Each masking condition was mixed at a specific SNR determined by the results from pilot testing of the stimuli on Amazon Mechanical Turk (a crowdsourcing website through which human subjects can be recruited for research). The average intelligibility of the NNQ condition (M = .63, SD = .06) was known from results of a previous study in which the same speaker recordings were used (Bent et al., 2016), and the SNRs of the NE (– 2 dB) and NI (– 5 dB) conditions were chosen to approximate this intelligibility level. Because adding noise to the NNQ condition would reduce its intelligibility, the NNE condition was not expected to match the others for intelligibility. After piloting a range of SNRs, the NNE condition was presented at 0 dB SNR in order to avoid floor effects.
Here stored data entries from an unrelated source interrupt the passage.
Simulation summary

orthorhombic Al₂In₂PAs₃ [Cmmm], at 8 GPa; r2SCAN; lattice constant a 7.560 Å; lattice constant b 10.57 Å; lattice constant c 3.747 Å; density 5.983 g/cm³; mean distance to the nearest neighbour 2.627 Å; shortest distance from In to its first shell of neighbours 2.605 Å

When the (100) surface of Co3Ni8 (space group C2/m) (11.3 Å film) is calculated with GGA-PBEsol, the surface energy is 2.85 J/m^2.
We ran GGA-PBEsol on a (100)-oriented WRu<sub>3</sub> surface (space group I4/mmm, No. 139) (7.6 Å film) and found that its surface energy is 3.44 J/m^2.
We ran DFT-LDA on the (11-20) surface of CoNiSn4 (space group R-3m) (4.3 Å film) (remark: doubtful: it includes the strain energy of another functional's geometry) and found that its surface energy is 1.05 J/m^2.
When a (001)-oriented Ca<sub>8</sub>PN<sub>4</sub> surface (space group F-43m, No. 216) (15.7 Å film) is calculated with r²SCAN (remark: doubtful: it includes the strain energy of another functional's geometry), the surface energy is 0.48 J/m^2.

There were four practice trials (one for each condition) before the actual experimental trials began. Each adverse listening condition contained 20 trials, for a total of 80 trials. The order of the trials was randomized for each participant, as was the assignment of each phrase to each adverse listening condition. Thus, the phrase “account for who could knock” may have appeared in the NE condition for one participant and in the NNQ condition for another participant.

Participants were provided with both verbal and on-screen written instructions before beginning the phrase recognition task. They were instructed to pay close attention to each phrase and to try to determine what had been said. They were also instructed to take their best guess if they were unsure of what they had heard. After each phrase was played, a box appeared on the screen for the participant to type a response in before the next trial began. For the NI condition, participants were told to pay attention to the talker who began speaking half a second after the first talker. Participants were not able to replay the stimuli and were not provided with any feedback.

The Peabody Picture Vocabulary Test, Fourth Edition (PPVT-4)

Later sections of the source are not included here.